And this is the court that routinely -- more than any other federal appeals court in the country -- gets reversed by the U.S. Supreme Court.

Over the last seven years, the 9th Circuit’s rate of reversal by the Supreme Court hovers above 80%, compared with 60% to 70% for other courts.

More important, the 9th Circuit also tends to be reversed unanimously. In one year alone (1996-97), the Supreme Court disagreed with the 9th Circuit 9 to 0 in at least 16 cases. (The Supreme Court’s entire yearly docket is under 100 cases.) In the fall of 2002, it repudiated the 9th Circuit unanimously in three summary reversals in a single day -- an unprecedented slap.

All these 9-0 reversals mean that 9th Circuit opinions are failing to attract support from either conservative Antonin Scalia-types on the Supreme Court or its more liberal John Paul Stevens-types. How can such a high and decisive reversal rate be explained? Does it mean that the 9th Circuit is guilty of activism? Do such statistics prove that the 9th Circuit is disobedient when it comes to Supreme Court rulings?

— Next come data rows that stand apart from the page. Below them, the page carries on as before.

Na2InBS4 (I-4)

This crystal was built from Ag2InBS4 (I-4; itself a constructed crystal) by replacing Ag by Na.

HSE06: hybrid DFT (VASP), gave the structure
r2SCAN: meta-GGA DFT (VASP), relaxed for itself
RPA@r2SCAN: random-phase approximation (VASP), at the HSE06 geometry

Computing times, on virtual CPUs of a shared Intel Xeon server
Method | k-points | One run
HSE06 (VASP) | 3×3×3 | 5.9 min on 8 CPUs
r2SCAN (VASP) | 9×9×9 | 5 min on 4 CPUs
DD-RSH-CAM (VASP) | 5×5×5 | 20 min on 16 CPUs
RPA@r2SCAN (VASP) | n/a | 1.7 h on 16 CPUs
One run is the wall time to compute the 8-atom cell from scratch, at fixed geometry with those k-points, plus any analysis of its bands, orbitals and charges, which differs between methods. One run of DD-RSH-CAM (VASP) leaves out the run for its permittivity. Semilocal runs correct the energies, forces and stresses of HSE06 (VASP) for a coarse k-mesh, and a single run's time leaves them out. The RPA's time for a cell covers about twenty starts of its program, on the primitive cell and several k-meshes, which count as one run.

The cell's proportions changed by 31% as it relaxed. The formation energy's elemental references include the S8 molecule. The RPA's numerical error is about 5 meV per atom in a crystal with a clear gap and 15 in one without, or at times three times that, so it doesn't resolve smaller differences. The HSE06 k-mesh is coarse, which can put its gap about 0.05 eV off.

Property | Method and value
Band gap (eV) | HSE06 gives 3.69, r2SCAN gives 3.11
Formation energy (eV/atom) | HSE06 gives −0.861, r2SCAN gives −0.948, RPA@r2SCAN gives −1.030
Volume per atom (Å³) | HSE06 gives 21.53, r2SCAN gives 21.44
Harmonic-mean electron mass (m_e) | r2SCAN gives 0.351
Harmonic-mean hole mass (m_e) | r2SCAN gives 0.63

In HSE06 the gap is direct; the valence edge is mainly S p; the conduction edge is mainly S s, In s and S p.

At 0 K, the machine-learned potential PET-OMAD-S finds a vibration that is very soft or unstable.

The crystal is tetragonal (I-4). Its primitive cell in extended XYZ format, in Å:
8
Lattice="-3.096 3.096 4.492 3.096 -3.096 4.492 3.096 3.096 -4.492" pbc="T T T"
B 0 3.096 2.246
S 1.839 -1.079 5.739
S 2.017 1.257 -1.247
S 1.257 4.175 1.247
S 1.079 1.839 3.245
Na 0 0 0
Na 3.096 0 2.246
In 0 0 4.492

Na has 4 S at 2.68 to 2.91 Å; In has 4 S at 2.47 Å; B has 4 S at 1.93 Å.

Ir2Se3Te (P3m1)

This crystal was modelled from Ru2Se3Te (P3m1; itself made from Mo2Se3Te by substitution) by replacing Ru by Ir.

VASP relaxed the cell in PBE+D3(BJ), with PBE PAW potentials (Se, Te, Ir), a 450 eV cutoff, Gaussian smearing of 0.1 eV.

Computing times, on virtual CPUs of a shared server
Method | k-points | One run
PBE+D3(BJ) (VASP) | 12×12×3 | 86 s on 1 CPU
One run is the wall time to compute the 6-atom cell from scratch, at fixed geometry with those k-points, plus any analysis of its bands, orbitals and charges, which differs between methods.

A machine-learned potential finds that this structure, once disturbed, distorts and gains at least 63 meV per atom. The density of states is a broadened average over interpolated bands, and can be 20% or more from the value at the Fermi level itself.

Trigonal, P3m1 (No. 156), with a = 3.550 Å, c = 11.578 Å
Se 1a (0, 0, 0.8747), 1a (0, 0, 0.6188), 1b (1/3, 2/3, 0.3852)
Ir 1b (1/3, 2/3, 0.7472), 1a (0, 0, 0.2632)
Te 1b (1/3, 2/3, 0.1109)

In PBE+D3(BJ) it is unstable against its elements.

Property | PBE+D3(BJ)
Formation energy (eV/atom) | 0.053
Volume per atom (Å³) | 21.06
Density of states at E_F (states/eV per atom) | 0.72

It has no band gap in PBE+D3(BJ), and the states at the Fermi level are mainly Ir d.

Orthorhombic Sr3ZnCuO5 from first principles

Sr3ZnCuO5 was built from Sr3Cu2O5 (Immm; itself a constructed crystal) by replacing 50% of the Cu by Zn in an ordered pattern.

Method
We optimised the atoms and lattice with plane-wave r2SCAN in our DFT code, keeping the symmetry. For comparison we relaxed it with the hybrid HSE06 (our DFT code) and PBEsol (our DFT code).

Computing times, on virtual CPUs of a shared AMD EPYC server
Method | k-points | One run
r2SCAN (our DFT code) | 10×10×10 | 4.1 min on 1 CPU
PBEsol (our DFT code) | 10×10×10 | 2.9 min on 1 CPU
r2SCAN-L (VASP) | 10×10×10 | not given
r2SCAN (our DFT code, second run) | 10×10×10 | 2.6 min on 1 CPU
HSE06 (our DFT code) | 10×10×10 | 87 s on 16 CPUs
PBEsol+DMFT (w2dynamics) | 10×10×10 | not given
One run is the wall time to compute the 10-atom cell from scratch, at fixed geometry with those k-points, plus any analysis of its bands, orbitals and charges, which differs between methods. DMFT's k-points and times are for primitive cells, which can have fewer atoms, and one run covers its bands and all the iterations of its loop.

HSE06 tends to make a metal's bands too wide and its moments too large, so a GGA is often nearer to measurement. The density of states is a broadened average over interpolated bands, and can be 20% or more from the value at the Fermi level itself.

Properties
Property | Method and value
Formation energy (eV/atom) | r2SCAN gives −2.251, HSE06 gives −2.026, PBEsol gives −2.103
Volume per atom (Å³) | r2SCAN gives 14.20, HSE06 gives 14.23, PBEsol gives 13.94
Bulk modulus (GPa) | PBEsol gives 109
Density of states within 0.4 eV of E_F (states/eV per atom) | r2SCAN gives 0.07, HSE06 gives 0.05, PBEsol gives 0.08
Shear modulus (GPa) | PBEsol gives 58
Debye temperature from elasticity (K) | PBEsol gives 443

It has no band gap in r2SCAN, and the states at the Fermi level are mainly O p and Cu d. It has none in HSE06 either. Local-orbital vdW-DF2 in the program SIESTA disagrees on the volume per atom, giving 15.44 Å³. Dynamical mean-field theory (PBEsol+DMFT in w2dynamics; U = 9.4 eV and J = 0.98 eV on Cu d; a static U of 8 eV on O p) describes the paramagnet at 600 K. Such results depend on U and J, and some true Mott insulators stay metals. The paramagnet is a Fermi liquid. It has a mass enhancement of 1.2 and no large unscreened d moment.

Stability
At 0 K, r2SCAN finds no imaginary vibration at the zone centre.

Structure
The crystal is orthorhombic, Imm2 (No. 44), with a = 3.465 Å, b = 3.958 Å, c = 20.700 Å. Its sites are O 2a (0, 0, 0.4974), 2a (0, 0, 0.6933), 2a (0, 0, 0.3097), 2b (0, 1/2, 0.4042), 2b (1/2, 0, 0.0946); Zn 2a (0, 0, 0.5960); Cu 2a (0, 0, 0.4035); Sr 2a (0, 0, 0.9966), 2a (0, 0, 0.8153), 2a (0, 0, 0.1893).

Magnetic moments of Na4FeO3 (Cc)

The starting structure is Materials Project mp-19026.

Method
VASP relaxed the atoms and the lattice in PBE+U, with PBE PAW potentials (O, Na_pv, Fe_pv), a 520 eV cutoff, Gaussian smearing of 0.05 eV, U = 5.3 eV on Fe d and 5×5×3 k-points along the computed cell's own vectors. r2SCAN was run once at that geometry, with no U, from the same starting spins. The spins are collinear and spin–orbit coupling is left out, so no moment has an orbital part. An atom's moment is the part within a sphere round it, so the atoms' moments needn't add up to the cell's. In a test, such moments on V to Ni lay typically 0.2 to 0.4 μB from measured ordered moments. In a test, a search of spin orders like the one below ended with antiparallel spins for three in four known antiferromagnets, and with parallel ones for seven in eight ferromagnets.

Computing times, on virtual CPUs of a shared server
Method | k-points | Work | Runs | Total CPU time
PBE+U (VASP) | 5×5×3 | 1 cell of 16 atoms, relaxed | 7 | 98 min
r2SCAN (VASP) | 5×5×3 | 1 cell of 16 atoms, fixed geometry | 1 | 31 min
A total includes any relaxation, mostly from another method's geometry, and further runs for band edges, spin states, other properties or references, whose cells and meshes can differ.

The PBE+U formation energy is against the pure elements, each relaxed by the same method but with no U on Fe. It includes the fitted corrections of Wang et al. (2021) that the Materials Project uses: −0.687 eV for each O and −2.256 eV for each Fe. In a test on known compounds, such values lay typically 0.05 eV per atom from measured enthalpies, and over 0.18 in one case of ten. It doesn't show whether the crystal is stable against other compounds.

Results
Property | Method and value
Net spin moment of the 16-atom cell | PBE+U gives 0.00 μB, r2SCAN gives 0.00 μB
Formation energy | PBE+U gives −1.551 eV/atom
Volume | PBE+U gives 15.47 Å³ per atom

In PBE+U the state given has antiparallel spins that cancel, and a gap at the computed k-points. Its spins started with sizes of 5 μB on Fe. The crystal was first relaxed from a start with parallel spins, and one other pattern of signs was then tried at that geometry. That lay 2 meV per atom of Fe below the first state, so it was relaxed in its turn and is the one given. The first had parallel spins, with a net moment of 8.00 μB for this cell. So small a difference leaves the true order open. The relaxation kept the symmetry of the atoms and their starting spins. Any distortions of under 0.02 Å were then averaged out.

Structure
The crystal is monoclinic (Cc). Its 16-atom cell in POSCAR format:
Na4FeO3
1.0
5.566 -2.9338 0.05
5.566 2.9338 0.05
-3.3475 0 7.5496
O Na Fe
6 8 2
Direct
0.8868 0.986 0.7974
0.3137 0.3163 0.6063
0.3163 0.3137 0.1063
0.986 0.8868 0.2974
0.6371 0.6582 0.3427
0.6582 0.6371 0.8427
0.2737 0.9541 0.9429
0.7276 0.0414 0.0348
0.9541 0.2737 0.4429
0.0938 0.5177 0.847
0.5177 0.0938 0.347
0.8679 0.551 0.1323
0.0414 0.7276 0.5348
0.551 0.8679 0.6323
0.6254 0.3307 0.7479
0.3307 0.6254 0.2479

Spin moments in μB, in the same order of atoms:
PBE+U: 0.09 0.08 −0.08 −0.09 −0.08 0.08 0.00 0.00 0.00 0.00 0.00 0.00 0.00 0.00 3.69 −3.69
r2SCAN: 0.16 0.15 −0.15 −0.16 −0.14 0.14 0.00 0.00 0.00 0.00 0.00 0.00 0.00 0.00 3.55 −3.55

Experiment
The measured formation enthalpy is −1.563 eV/atom at 298 K (quoted by Moosavi-Khoonsari, 2015; it is an enthalpy at finite temperature), while PBE+U gives −1.551 eV/atom.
ZnGa2ZrN4 (I-4)

This crystal was derived from ZnAl2SnN4 (I-4; itself made from InAlN2 by substitution) by replacing Al by Sc, then replacing Sn by Zr, then replacing Sc by Ga.

How was it computed?
HSE06: hybrid DFT (our DFT code), gave the structure
r2SCAN: meta-GGA DFT (our DFT code), relaxed for itself
PBEsol+U: plane-wave DFT (Quantum ESPRESSO; U = 6.5 eV on Zn 3d with atomic projectors), at the HSE06 geometry

Computing times, on virtual CPUs of a shared AMD EPYC server
Method | k-points | One run
HSE06 (our DFT code) | 7×7×7 | 54 s on 4 CPUs
r2SCAN (our DFT code) | 7×7×7 | 56 s on 1 CPU
PBEsol+U (Quantum ESPRESSO) | 7×7×7 | not given
r2SCAN+D3(BJ) (our DFT code) | 7×7×7 | 27 s on 1 CPU
mTASK (VASP) | 7×7×7 | not given
PBEsol0 (our DFT code) | 3×3×3 | 28 s on 1 CPU
G0W0@HSE06 (VASP) | 3×3×3 | not given
evGW@r2SCAN (VASP) | 3×3×3 | not given
RPA@r2SCAN (VASP) | n/a | not given
One run is the wall time to compute the 8-atom cell from scratch, at fixed geometry with those k-points, plus any analysis of its bands, orbitals and charges, which differs between methods. Semilocal runs correct the energies, forces and stresses of PBEsol0 (our DFT code) for a coarse k-mesh, and a single run's time leaves them out. The RPA's time for a cell covers about twenty starts of its program, on the primitive cell and several k-meshes, which count as one run.

Where are the atoms?
data_ZnGa2ZrN4
_symmetry_space_group_name_H-M 'I-4'
_symmetry_Int_Tables_number 82
_cell_length_a 4.686
_cell_length_b 4.686
_cell_length_c 9.103
_cell_angle_alpha 90
_cell_angle_beta 90
_cell_angle_gamma 90
loop_
_atom_site_label
_atom_site_fract_x
_atom_site_fract_y
_atom_site_fract_z
N1 0.2298 0.2494 0.125
Ga1 0 0.5 0.25
Ga2 0 0 0
Zn1 0 0 0.5
Zr1 0.5 0 0.25

Zr has 4 N at 2.06 Å; Zn has 4 N at 2.07 Å; Ga has 4 N at 1.95 to 1.96 Å.

What is known of its stability?
At 0 K, HSE06 finds no imaginary vibration at the zone centre. The RPA's numerical error is about 5 meV per atom in a crystal with a clear gap and 15 in one without, or at times three times that, so it doesn't resolve smaller differences. In RPA@r2SCAN (VASP), at the HSE06 geometry, this crystal's formation energy from the elements is −0.719 eV/atom.

What does the calculation predict?
Band gap (eV): HSE06 gives 3.67, r2SCAN gives 2.86, PBEsol+U gives 2.45
Formation energy (eV/atom): HSE06 gives −0.693, r2SCAN gives −0.798
Volume per atom (Å³): HSE06 gives 12.49, r2SCAN gives 12.47
Harmonic-mean electron mass (m_e): r2SCAN gives 0.400
Highest TO phonon at Γ (cm⁻¹): HSE06 gives 716, r2SCAN gives 702

In HSE06 the gap is indirect. evGW@r2SCAN tends to overestimate gaps. The self-consistent evGW@r2SCAN in the program VASP gives a band gap of 3.94 eV.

Some suggest that the large size of the circuit and the physical impracticability of all 26 of its judges sitting together to hear the most controversial matters lead its three-judge panels, which decide most of the cases, to feel free to go their own ways. Others point to the fact that the strong personalities and intellects of some of the judges, such as libertarian-minded Alex Kozinksi and the famously liberal Stephen Reinhardt (six of whose opinions were unanimously reversed by the Supreme Court in a single year), as reasons why the court doesn’t fit national norms.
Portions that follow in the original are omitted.